DaBaby’s rise may seem somewhat sudden but in reality, he’s been building to this moment for roughly four years. He began rapping in late 2014 and kicked off 2015 with the release of his first tape, Non Fiction. It didn’t take long for his music to travel beyond his native Charlotte and some may remember his bold decision to perform at 2015’s South by Southwest while clad in a diaper.

His name was still Baby Jesus at this point in time but during 2016, he rebranded and returned as DaBaby. God’s Work Resurrected showcased an artist clearly adept at fitting in with current trends but still searching for a more distinctive sound. 2017 followup Billion Dollar Baby trafficked in the same auto-tune rap milieu.

By late 2017, DaBaby realized that he needed to go back to the more raucous, rap-driven style that had gotten him on the national radar in the first place. If God’s Work showed an artist who knew how to fit in, the aptly titled Back on My Baby Jesus Shit is when DaBaby began to truly stand out. See the eye-catching videos for “Gorilla Glue,” “Pull Up Music,” “No Hook,” “Flip Phone” and “Above the Rim.”

But it was last summer and fall’s 1-2 punch of Baby Talk 5 and Blank Blank where DaBaby firmly established himself as one of the moment’s premier unsigned artists. Blank Blank’s title track and “Up The Street” were two of my personal favorites from 2018 and “Today” even inspired a Lil Baby remix.

His vocal tone falls somewhere between Ca$h Out and Trouble. Stylistically, he’s semi-comparable to a Busta Rhymes or Ludacris, as far as his willingness to participate in outlandish music videos without losing his joy for writing clever lyrics. This comparison is a bit too pat, though, as DaBaby clearly shares a similar place in the current landscape with artists like Sada Baby and Valee. Sada’s sense of humor may be a bit more coarse (“I don’t rape bitches, never had to, cause I’m fine as hell!”) and Valee’s more on the sly side (“OG gas so loud, it sounded like we getting yelled at”), but all three elicit laughter while simultaneously impressing you with their rapping ability. They’re funny, but the humor isn’t the point of the music — it’s an added bonus.
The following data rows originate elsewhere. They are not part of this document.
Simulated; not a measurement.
{"formula": "NaTl2VBr6", "space_group": "R-3", "property": "orbital make-up of the electronic states", "method": {"name": "r²SCAN+U+rVV10 (U = 1 eV on V), with Löwdin's projections of the states", "program": "our DFT code", "known_error": "In our tests on eleven compounds of Cr to Ni, VASP's U, which acts on other orbitals than our DFT code's, gave the d states 1 to 9 points more of the valence edge, in one made the lowest empty state another band's, and moved the d states' centre up by up to 0.4 eV and the anion's p down by up to 0.6 in the five where those were compared, while another choice of orbitals often changes a share by 10 to 60% of itself."}, "notes": ["Our DFT code projects the states on free atoms' orbitals, made orthogonal by Löwdin's method, and our own script averages over energy, so counts and shares are approximate.", "A shell's centre is the mean energy of the middle 80% of its filled states, over all its element's atoms, and its marks are the means around their 10% and 90% points. Its count includes its share of the bonds, so a formally empty shell has one too.", "Energies are from the valence-band top, and states are counted down to −17 eV. A shell may have gaps between its marks, so its centre is a mean and needn't be a level. Weight in a distant band can pull a mark far out, and the centre too.", "The U lowers the filled states of the shell that it acts on and raises the empty ones, so these figures depend on its size.", "The shares of the highest filled and the lowest empty state are means over any states that are degenerate with them. Those within 0.3 eV can differ, since a flatter band nearby can outweigh that state.", "The rest of the states lies in shells that aren't named, such as most elements' outer s, or in no orbital, as between the atoms. Most metals' empty p shells aren't projected on, so their neighbours' counts and shares take in part of that weight.", "These states are calculated without spin–orbit coupling, which would split Br 4p and Tl 6p.", "The remaining notes are on the crystal's structure and ground state.", "In our tests on five chlorides and bromides, the gap in r²SCAN with a U was up to 1.5 eV too narrow.", "r²SCAN+U+rVV10 can choose the wrong magnetic order, or give one to a crystal that really has none."], "caution": "The crystal's structure or ground state is in some doubt; see the notes after the results.", "structure": {"cell": {"a": 7.659, "c": 17.471}, "sites": [["Na", "3a", 0, 0, 0], ["Tl", "6c", 0, 0, 0.2549], ["V", "3b", 0, 0, 0.5], ["Br", "18f", 0.0283, 0.4441, 0.2494]], "relaxed_in": "r²SCAN+U+rVV10 (U = 1 eV on V)", "starting_structure": "a calculated one from the Alexandria database"}, "values": {"filled_shells": {"Tl 6s": {"electrons_per_atom": 2.0, "centre_eV": -3.5, "lower_mark_eV": -4.5, "upper_mark_eV": -0.6}, "Tl 6p": {"electrons_per_atom": 0.8, "centre_eV": null, "lower_mark_eV": null, "upper_mark_eV": -0.9}, "V 3d": {"electrons_per_atom": 3.4, "centre_eV": -1.78, "lower_mark_eV": -3.7, "upper_mark_eV": -0.1}, "Br 4p": {"electrons_per_atom": 5.5, "centre_eV": -1.84, "lower_mark_eV": -3.5, "upper_mark_eV": -0.6}}, "shares_within_0.3_eV_of_the_valence_band_top_percent": {"Br 4p": 54, "V 3d": 35, "Tl 6s": 8, "Tl 6p": 1, "the rest": 1}, "shares_within_0.3_eV_of_the_conduction_band_bottom_percent": {"V 3d": 84, "Br 4p": 13, "Tl 6p": 2, "the rest": 1}, "shares_of_the_highest_filled_state_percent": {"Br 4p": 50, "V 3d": 41, "Tl 6s": 8, "the rest": 1}, "shares_of_the_lowest_empty_state_percent": {"V 3d": 89, "Br 4p": 6, "Tl 6p": 4, "the rest": 1}, "other_spins_edge_below_the_valence_band_top_eV": 0.23, "other_spins_edge_above_the_conduction_band_bottom_eV": 1.26, "top_and_bottom_have_opposite_spins": false}, "ground_state": {"method": "r²SCAN+U+rVV10", "program": "our DFT code", "energy_above_hull_meV_per_atom": 18, "magnetic_order": "ferromagnetic", "kind_of_order_is_decided_in_this_method": false}, "notes_on_the_results": {"notes": ["Part of Tl 6p lies far down, among the s bands, which pull its lower mark down to −14.2 eV, and can pull its centre too, which comes out at −4.01 eV, so neither is given as a value.", "The remaining notes are on the crystal's structure and ground state.", "The magnetic order is undecided, since the lowest states are too close to rank with confidence. The spins lie 7.3 Å or more apart and hardly couple, so they would be paramagnetic at all but the lowest temperatures.", "The gap depends on the order: in r²SCAN+U+rVV10 and on the same k-points, another state, with opposed spins and no net moment, has a gap that is 0.15 eV wider.", "The electrons with a U may settle in several states, and this is the lowest that a search found in this cell."]}, "run_times": {"this_property": ["Our DFT code, r²SCAN+U+rVV10 single point with density of states (10 atoms, 4×4×4 k-mesh, 9×9×9 k-mesh for the density of states, spin-polarised): 60 s on 16 vCPUs (Intel Xeon)."]}}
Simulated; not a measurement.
{"formula": "La3NiRh2In2Sn", "space_group": "Amm2", "property": "relaxed structure and formation energy", "method": {"name": "r²SCAN", "program": "dft", "known_error": "On alloys and other crystals with few anions or none in our tests, it missed measured formation enthalpies by 0.05 eV per atom and volumes by 1.5% on average. Its competing phases and elements may have used one too. Put on one zero, their energies agreed within 0.13 meV per atom in nine of ten, but about one magnetic run in fifty ended in another state."}, "notes": ["A learned potential took the relaxation's first steps, and DFT finished it. No distortion of lower symmetry was looked for, except any that an order of spins or orbitals brings, so the crystal may be unstable against one.", "The values with spin–orbit coupling rest on a further run, with no atom moved. All the others leave it out.", "The hull is built from a list of measured and predicted phases of these elements, in the same method. Most of those were relaxed by a learned potential and then loosely by DFT, which in a few left the potential's cell as it was.", "In our tests the cohesive energies of 22 transition metals missed by 0.4 eV per atom on average, and a compound carries its elements' errors in proportion.", "The states at the Fermi level are averaged over about 0.1 eV.", "A label such as La1 counts that element's sites, in the structure's order.", "Our list of phases has no other structure of this formula, so none was compared.", "r²SCAN puts grey tin, the reference for Sn, about 0.1 eV per atom too far below white tin, the metal (against the real difference in Mehl et al., arXiv:2010.07168). So a metal's formation energy can be about 0.1 eV too high for each Sn atom, as our fit to measured intermetallics also finds, with a wide scatter. That changes its energy above the hull only where elemental Sn is a competing phase."], "values": {"formation_energy_eV_per_atom": -0.766, "energy_above_hull_meV_per_atom": 4, "cohesive_energy_eV_per_atom": 4.7, "band_gap_eV": 0.0, "states_at_fermi_level_per_eV_per_atom": 0.61, "unenhanced_sommerfeld_coefficient_mJ_per_K2_per_mol_of_atoms": 1.43, "density_g_per_cm3": 8.35, "volume_Å3_per_atom": 22.74, "magnetic_order": "none", "formation_energy_with_spin_orbit_eV_per_atom": -0.767, "band_gap_with_spin_orbit_eV": 0.0, "states_at_fermi_level_with_spin_orbit_per_eV_per_atom": 0.6, "dimensions_of_bonding": 3, "is_polar": true, "nearest_neighbours_Å": {"Ni–Sn": 2.7, "Ni–In": 2.78, "Rh–Sn": 2.9, "La–Rh": 3.05}, "neighbours": {"La1": "4 Rh at 3.06 Å, 1 Ni at 3.18 Å, 2 Sn at 3.34 Å, 4 In at 3.44 Å and 4 La (2 at 3.87 and 2 at 3.94 Å)", "La2": "4 Rh (2 at 3.05 and 2 at 3.13 Å), 1 Ni at 3.09 Å, 4 In (2 at 3.34 and 2 at 3.43 Å), 2 Sn at 3.42 Å and 4 La (1 at 3.87, 2 at 3.91 and 1 at 3.94 Å)", "Ni": "2 Sn at 2.70 Å, 4 In at 2.78 Å and 3 La (2 at 3.09 and 1 at 3.18 Å)", "Rh": "1 Sn at 2.90 Å, 2 In at 2.93 and 2.95 Å and 6 La (2 at 3.05, 2 at 3.06 and 2 at 3.13 Å)", "In": "2 Ni at 2.78 Å, 2 Rh at 2.93 and 2.95 Å, 1 Sn at 3.07 Å, 1 In at 3.10 Å and 6 La (2 at 3.34, 2 at 3.43 and 2 at 3.44 Å)", "Sn": "2 Ni at 2.70 Å, 2 Rh at 2.90 Å, 2 In at 3.07 Å and 6 La (2 at 3.34 and 4 at 3.42 Å)"}, "lowest_mixture_of_other_formulas": [{"formula": "LaRhIn", "space_group": "Pnma", "share_of_atoms": 0.444, "formation_energy_eV_per_atom": -0.824, "structure_is_by_analogy": true}, {"formula": "La3NiRh2Sn3", "space_group": "P-62m", "share_of_atoms": 0.333, "formation_energy_eV_per_atom": -0.849, "structure_is_from": "OQMD"}, {"formula": "LaNiIn", "space_group": "C2/m", "share_of_atoms": 0.222, "formation_energy_eV_per_atom": -0.543, "structure_is_from": "OQMD"}], "energy_above_that_mixture_meV_per_atom": 4}, "structure": {"cell": {"a": 4.199, "b": 13.018, "c": 7.489}, "sites": [["La", "2a", 0, 0, 0], ["La", "4d", 0, 0.2066, 0.3725], ["Ni", "2a", 0, 0, 0.5751], ["Rh", "4e", 0.5, 0.1641, 0.0856], ["In", "4e", 0.5, 0.1192, 0.7016], ["Sn", "2b", 0.5, 0, 0.3474]], "relaxed_in": "r²SCAN", "before_relaxation": {"source": "a calculated one from the Open Quantum Materials Database", "space_group": "Amm2", "cell": {"a": 4.184, "b": 13.123, "c": 7.561}, "sites": [["La", "2a", 0, 0, 0], ["La", "4d", 0, 0.2054, 0.3756], ["Ni", "2a", 0, 0, 0.5773], ["Rh", "4e", 0.5, 0.1642, 0.0875], ["In", "4e", 0.5, 0.1206, 0.7044], ["Sn", "2b", 0.5, 0, 0.3469]]}}, "notes_on_the_results": {"notes": ["The formation energy is relative to double hcp La, ferromagnetic fcc Ni, fcc Rh, tetragonal In and grey Sn.", "No lower state came from starting with parallel or opposed spins."]}, "run_times": {"relaxation_and_ground_state": ["The learned potential PET-OMat, first guess at the structure, which DFT may not use (9 atoms): 6 s on 4 vCPUs (AMD EPYC).", "r²SCAN single point, 10 runs (9 atoms): from 17 s (150 k-points, light settings) to 55 s (480 k-points) on 4 vCPUs (AMD EPYC), summing to 5.0 min.", "r²SCAN single point, 5 runs (18 atoms, spin-polarised, light settings): from 23 s (75 k-points) to 61 s (144 k-points) on 16 vCPUs (AMD EPYC), summing to 3.4 min.", "r²SCAN relaxation (9 atoms, 180 k-points, 6 steps): 22 s on 16 vCPUs (AMD EPYC).", "r²SCAN single point with band energies (9 atoms, 224 k-points, bands at 197 k-points): 22 s on 16 vCPUs (AMD EPYC).", "r²SCAN single point with density of states (9 atoms, 96 k-points, 768-point k-mesh for the density of states): 16 s on 16 vCPUs (AMD EPYC).", "r²SCAN+SOC single point with density of states (9 atoms, 96 k-points, 768-point k-mesh for the density of states): 74 s on 16 vCPUs (AMD EPYC).", "Together these used 1.8 vCPU-hours."]}}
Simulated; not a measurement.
{"property": "the formation energy and dipole of a step, from a vicinal face", "crystal": "fcc Rh", "terrace": "(100)", "step": "the step along [011]", "vicinal_face": "(7 -1 1)", "PBEsol_sizes_ang": {"terraces' width": 9.34, "step's period": 2.67, "step's height": 1.89}, "series": ["The step along [011] on Rh(100), by the terraces' width", "The step along [011] between (100) terraces, on the (7 -1 1) faces of fcc crystals, by the crystal"], "method": "Plane-wave PAW DFT in VASP 6.6.1, in r²SCAN+rVV10, PBEsol, RPBE and LDA, with the dataset Rh (made for PBE), a cutoff of 400 eV and 0.3 eV of first-order Methfessel–Paxton smearing, from which the energies are extrapolated to none. In rVV10, b is 11.95. PBEsol relaxed the atoms, keeping their symmetry, until no force passed 0.009 eV/Å, with rough real-space projectors and 33 k-points in the whole zone. Each method's energy is a single point on that structure, stretched to the method's own bulk lattice, on 156 k-points in PBEsol and as dense a mesh in the others. The runs have no spin. There is no spin–orbit, zero-point or thermal term. No reconstruction was tried, though some real faces and edges have one.", "definitions": "A vicinal face is a regular staircase of terraces and steps, each one layer high. The step's energy is the face's energy less that of its terraces, for each period or length of step, so it includes the steps' interaction at this spacing. The terraces' part is read from a straight line through the energies of relaxed flat slabs of 4 to 14 layers, whose single points have 1764 k-points, at as many Rh atoms for the area projected on the terrace. That fit, and the mean that gives the terrace's work function, weight the thicker slabs more. The dipole is the fall in the work function from the flat terrace's, times the face's area for each period of step and the vacuum's permittivity, and is positive with its positive end outward. Each slab was cut from the bulk crystal with a centre of inversion, so that its two faces are alike, and no atom is held. Lengths are in Å, and atoms are listed from the outermost in. Neighbours are those within 3.20 Å as cut. An atom's move and the mean change in its distances to them are from the slab as cut. Its d centre is the mean energy of its filled d states, relative to the Fermi level.", "known_errors": "This method missed our check against 13 measured step energies, some of which are free energies at high temperature. r²SCAN+rVV10's median error was 18% (PBEsol 12%, LDA 13%, RPBE 42%), within our mark of 20%, but only 61% of clearly different pairs came in the right order, where we asked for 80%. Its eight values on Cu, Ag, Pt and Pb were all within 20%, and two on TiN(100) within 30%. On Nb(110) it was five times the measured value, whose surface probably held oxygen. Its dipoles were 28% under the measured one on Cu(111), and 76% under on Pt(111). In PBEsol tests, steps' energies on Cu, Ru, Mo and Ir stayed within ±1.5% in slabs 16 to 24 Å thick, and one on Al within ±6%. On wide terraces of Cu and Ag, a k-mesh 1.7 times as dense each way moved them by 1 to 3%. Relaxing in each method moved those on Cu, Ru, Mo and TiN(100) by at most 0.5%. None of 13 steps found a lower structure when shaken in a cell twice as long.", "step_energy_meV_per_period": {"r²SCAN+rVV10": 215, "PBEsol": 224, "RPBE": 161, "LDA": 239}, "step_energy_meV_per_ang": {"r²SCAN+rVV10": 80.1, "PBEsol": 83.8, "RPBE": 59.3, "LDA": 90.0}, "agreement": "The methods agree on its sign, and their range is 37% of their mean.", "changes_in_PBEsol's_energy_per_period_in_numerical_checks": {"a slab about 13 Å thick in place of 18": "+3 meV (1%)", "a k-mesh about 1.25 times as coarse each way": "+2 meV (1%)", "the two flat slabs of the nearest thicknesses in place of the line through all": "+7 meV (3%)"}, "trial_with_spin": "In r²SCAN+rVV10, on the relaxation's k-mesh and begun with 1 μB on each transition-metal atom, the thinner slab kept no moment over 0.05 μB.", "vicinal_face's_surface_energy_J_per_m2": {"r²SCAN+rVV10": 3.093, "PBEsol": 2.932, "RPBE": 2.205, "LDA": 3.136}, "vicinal_face's_work_function_eV": {"r²SCAN+rVV10": 5.02, "PBEsol": 5.06, "RPBE": 4.75, "LDA": 5.33}, "step_dipole_debye_per_period": {"r²SCAN+rVV10": 0.112, "PBEsol": 0.102, "RPBE": 0.093, "LDA": 0.1}, "change_in_PBEsol's_dipole_on_the_thinner_slab": "+0.002 debye (2%)", "in_PBEsol": {"missing_neighbours_per_period_beyond_the_terraces'": 1.0, "estimate_from_the_terrace's_energy_and_square_roots_of_neighbour_counts_meV_per_period": 332, "fall_in_the_step's_energy_by_relaxation_meV_per_period": 55, "slab": {"face": "(7 -1 1)", "atoms": {"Rh": 33}, "thickness_in_the_terrace's_layers": 9.4, "cell_ang": [[2.669, 0.0, 0.0], [1.334, 9.529, 0.0], [0.0, 0.0, 28.9]], "upper_face's_atoms_that_lack_neighbours": ["Rh at 2.67 3.71 22.76; 7 neighbours; moved by +0.00 -0.03 -0.14; bonds -1.9%; d centre -2.30 eV", "Rh at 2.67 1.12 22.28; 8 neighbours; moved by +0.00 +0.00 -0.10; bonds -1.2%; d centre -2.40 eV", "Rh at 1.33 8.05 21.78; 8 neighbours; moved by +0.00 +0.02 -0.07; bonds -1.3%; d centre -2.44 eV", "Rh at 1.33 5.44 21.37; 10 neighbours; moved by +0.00 +0.02 +0.05; bonds -0.3%; d centre -2.73 eV"]}}, "terrace's_surface_energy_J_per_m2": {"r²SCAN+rVV10": 3.018, "PBEsol": 2.847, "RPBE": 2.15, "LDA": 3.044}, "terrace's_work_function_eV": {"r²SCAN+rVV10": 5.19, "PBEsol": 5.22, "RPBE": 4.89, "LDA": 5.48}, "bulk_lattices_ang": {"r²SCAN+rVV10": {"a": 3.795}, "PBEsol": {"a": 3.774}, "RPBE": {"a": 3.848}, "LDA": {"a": 3.754}}, "run_times": ["r²SCAN+rVV10 fit of a bulk lattice, in VASP (1 atoms): 94 s on 16 vCPUs (AMD EPYC).", "PBEsol fit of a bulk lattice, in VASP (1 atoms): 28 s on 16 vCPUs (Intel Xeon).", "RPBE fit of a bulk lattice, in VASP (1 atoms): 28 s on 16 vCPUs (AMD EPYC).", "LDA fit of a bulk lattice, in VASP (1 atoms): 46 s on 16 vCPUs (AMD EPYC).", "PBEsol relaxation of a slab, in VASP (33 atoms): 373 s on 32 vCPUs (AMD EPYC).", "r²SCAN+rVV10 single point of a slab, in VASP (33 atoms): 1,435 s on 32 vCPUs (AMD EPYC).", "PBEsol relaxation of a slab, in VASP, 12 runs (4 to 24 atoms): 57 to 825 s each on 16 vCPUs (AMD EPYC, Intel Xeon).", "r²SCAN+rVV10 single point of a slab, in VASP, 12 runs (4 to 24 atoms): 177 to 1,535 s each on 16 vCPUs (AMD EPYC, Intel Xeon).", "PBEsol single point of a slab, in VASP, 2 runs (33 atoms): 482 to 724 s each on 32 vCPUs (AMD EPYC).", "PBEsol single point of a slab, in VASP, 12 runs (4 to 24 atoms): 65 to 652 s each on 16 vCPUs (AMD EPYC, Intel Xeon).", "RPBE single point of a slab, in VASP (33 atoms): 718 s on 32 vCPUs (AMD EPYC).", "RPBE single point of a slab, in VASP, 11 runs (4 to 14 atoms): 51 to 589 s each on 16 vCPUs (AMD EPYC).", "LDA single point of a slab, in VASP (33 atoms): 515 s on 32 vCPUs (AMD EPYC).", "LDA single point of a slab, in VASP, 11 runs (4 to 14 atoms): 69 to 646 s each on 16 vCPUs (AMD EPYC, Intel Xeon)."]}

Introducing DaBaby as “the guy with the murder charge” sells him short. He can vacillate between the gleefully tasteless (“I don’t gotta rape bitches, they rape me!”) and the dryly sarcastic (“Thought it was 10 pounds but I really put 9 on it. And half of them bitches was fake weed! When they open ’em up, they gon’ hate me”) within the same verse. He loves acting out the sex jokes in his lyrics during his videos but can shift to the darkly comedic quickly (“he might as well pick out a shirt/like check this out, listen to me/that’s where your picture gon’ be”).

He’s the audio equivalent of the Goodfellas scene where Joe Pesci takes his fellow goons to dine at his mother’s house after they’ve disposed of the body. It’s the Pulp Fiction scene where Samuel L Jackson is chewing out John Travolta for accidentally shooting someone in their backseat. He’s the class clown who doesn’t appear to be paying attention but the language center of his brain is firing on a higher level than everyone else’s.

Now that Gucci exists in a space where his voice can be beamed into every home in America on an hourly basis (thanks to an Apple commercial), it’s easier to see a way forward for artists like DaBaby. While there will always be authenticity fetishists who are going to attempt to corrupt the conversation and grumpy reactionaries who will pin his popularity on the former crowd, DaBaby is funny, original, talented and willing to stand apart. Attributing his fandom to people being overly impressed by an artist who “lives out their raps” says more about you than them.